NASA used the signal from Parkes for most of the moonwalk. The movie The Dish (released in 2000) tells the story of how Parkes and Bolton helped with the Apollo 11 Moon landing. Bolton made sure Parkes helped track all the Apollo missions.

Later Years and Awards

Bolton stepped down as Parkes director in 1971. He wanted to focus more on his science. He continued to study radio sources and find their optical matches. One important discovery from this time was a special source called PKS B1934-638.

In 1973, Bolton was elected to the Royal Society of London. He also became a vice-president of the International Astronomical Union. In 1977, he received the Gold Medal of the Royal Astronomical Society for his amazing work in astronomy.

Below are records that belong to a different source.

P 3.19 0.621 9.238
P 8.211 1.929 9.159
P 11.522 1.863 9.164
P 16.533 4.935 9.191
P 13.219 4.961 9.151
P 3.282 14.151 9.184
P 6.572 14.152 9.182
P 9.868 14.157 9.183
P 13.156 14.16 9.185
P 16.44 14.158 9.189
P 19.723 14.154 9.188
P 1.638 15.622 9.215
P 4.925 15.62 9.211
P 8.216 15.62 9.208
P 11.509 15.628 9.209
P 14.797 15.63 9.211
P 18.082 15.627 9.215
P 16.467 0.259 9.267
P 14.881 1.76 9.253
P 3.254 18.748 9.27
P 6.535 18.745 9.259
P 9.824 18.734 9.263
P 13.125 18.75 9.261
P 16.413 18.76 9.267
P 19.696 18.759 9.276
P 1.615 20.224 9.314
P 4.894 20.219 9.288
P 8.181 20.209 9.283
P 11.467 20.206 9.282
P 14.764 20.226 9.288
P 18.053 20.232 9.311
P 9.796 23.345 9.285
P 13.089 23.326 9.294
P 3.222 23.362 9.314
P 6.507 23.365 9.3
P 16.382 23.363 9.324
P 4.861 24.837 9.326
P 8.157 24.823 9.282
P 11.447 24.801 9.287
P 14.718 24.816 9.278
P 19.665 23.385 9.392
P 18.011 24.858 9.375
P 1.6 24.847 9.489
Br 0.236 27.473 11.106

A slab (BrP143, charge -2), relaxed in rev-vdW-DF2:
144
Lattice="19.8523 0 0 0 27.2467 0 0 0 18" pbc="T T F"
P 1.745 2.803 6.943
P 0.034 4.238 6.927
P 18.387 2.613 6.953
P 5.003 2.736 7.018
P 3.411 4.295 6.978
P 11.641 2.635 7.08
P 8.319 2.675 7.069
P 9.999 4.146 7.078
P 13.343 4.083 7.113
P 6.687 4.188 7.052
P 1.688 7.21 7.07
P 5.018 7.242 7.072
P 8.322 7.228 7.083
P 11.635 7.19 7.112
P 14.95 7.163 7.109
P 18.217 7.194 7.065
P 0.018 8.687 7.106
P 3.337 8.712 7.105
P 6.676 8.736 7.107
P 9.991 8.7 7.12
P 13.301 8.662 7.135
P 16.571 8.686 7.124
P 1.66 11.74 7.126
P 4.973 11.743 7.13
P 8.293 11.749 7.138
P 11.604 11.747 7.137
P 14.906 11.745 7.137
P 18.209 11.74 7.126
P 0.006 13.235 7.143
P 3.313 13.233 7.142
P 6.629 13.235 7.144
P 9.947 13.24 7.148
P 13.255 13.241 7.149
P 16.558 13.237 7.147
P 9.876 22.302 7.142
P 13.176 22.3 7.141
P 14.797 25.232 7.092
P 11.518 25.344 7.136
P 8.189 25.367 7.138
P 9.868 26.84 7.115
P 13.203 26.792 7.103
P 16.452 26.763 7.149
P 6.534 26.864 7.123
P 14.99 2.563 7.151
P 16.684 4.01 7.152
P 1.632 16.294 7.161
P 4.939 16.285 7.158
P 8.252 16.281 7.156
P 11.568 16.29 7.155
P 14.883 16.299 7.154
P 18.187 16.298 7.158
P 3.286 17.783 7.16
P 6.594 17.774 7.154
P 9.904 17.776 7.157
P 13.221 17.786 7.151
P 16.535 17.794 7.155
P 19.836 17.794 7.161
P 4.903 20.838 7.167
P 8.211 20.825 7.163
P 11.523 20.795 7.155
P 14.858 20.833 7.158
P 1.599 20.857 7.198
P 18.182 20.872 7.192
P 3.253 22.342 7.159
P 6.559 22.324 7.159
P 16.506 22.342 7.165
P 19.826 22.378 7.219
P 4.843 25.406 7.196
P 18.168 25.36 7.189
P 3.2 26.927 7.212
P 19.682 26.982 7.23
P 1.493 25.521 7.404
P 19.164 1.232 8.913
P 1.57 2.135 9.063
P 0.046 4.883 9.112
P 3.367 4.934 9.139
P 16.595 0.215 9.225
P 9.902 0.401 9.22
P 13.256 0.356 9.221
P 6.556 0.475 9.21
P 11.605 1.849 9.193
P 8.266 1.914 9.195
P 4.931 2.002 9.158
P 6.664 4.949 9.182
P 9.976 4.916 9.202
P 13.301 4.872 9.228
P 14.972 6.344 9.231
P 1.686 6.395 9.184
P 5.011 6.442 9.182
P 8.331 6.423 9.195
P 11.652 6.381 9.223
P 18.254 6.377 9.188
P 0.021 9.443 9.249
P 3.332 9.454 9.242
P 6.653 9.47 9.242
P 9.963 9.464 9.249
P 1.669 10.941 9.247
P 4.984 10.952 9.25
P 3.197 0.596 9.253
P 14.992 1.751 9.253
P 16.636 4.849 9.262
P 13.275 9.45 9.26
P 16.57 9.451 9.263
P 11.623 10.948 9.255
P 14.92 10.95 9.26
P 18.223 10.94 9.251
P 8.309 10.962 9.258
P 3.302 14.002 9.274
P 6.612 14.003 9.272
P 9.931 14.012 9.274
P 13.24 14.017 9.276
P 16.545 14.013 9.279
P 19.848 14.006 9.278
P 1.648 15.498 9.284
P 4.955 15.496 9.281
P 8.266 15.497 9.278
P 11.582 15.509 9.278
P 14.892 15.51 9.279
P 18.197 15.505 9.283
P 9.887 18.545 9.283
P 3.276 18.556 9.29
P 6.577 18.556 9.278
P 13.21 18.562 9.277
P 16.519 18.572 9.284
P 19.822 18.57 9.295
P 8.233 20.043 9.286
P 11.54 20.041 9.282
P 1.628 20.056 9.32
P 4.925 20.052 9.292
P 14.859 20.062 9.285
P 18.169 20.067 9.313
P 3.243 23.113 9.287
P 6.549 23.12 9.278
P 9.863 23.099 9.258
P 13.18 23.083 9.259
P 16.489 23.113 9.288
P 4.889 24.612 9.309
P 8.212 24.599 9.262
P 11.526 24.576 9.262
P 14.822 24.597 9.25
P 18.123 24.635 9.341
P 19.79 23.139 9.364
P 1.61 24.624 9.482
Br 0.165 27.156 11.073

John Bolton passed away in 1993 after having several heart attacks.

Awards and Recognition

John Bolton received many important awards, including:

• 1951: Edgeworth David Medal (Australia)
• 1967: First Karl Jansky Lecturer (U.S.)
• 1977: Gold Medal of the Royal Astronomical Society
• 1982: Commander of the Order of the British Empire (CBE)
• 1988: Bruce Medal of the Astronomical Society of the Pacific (U.S.)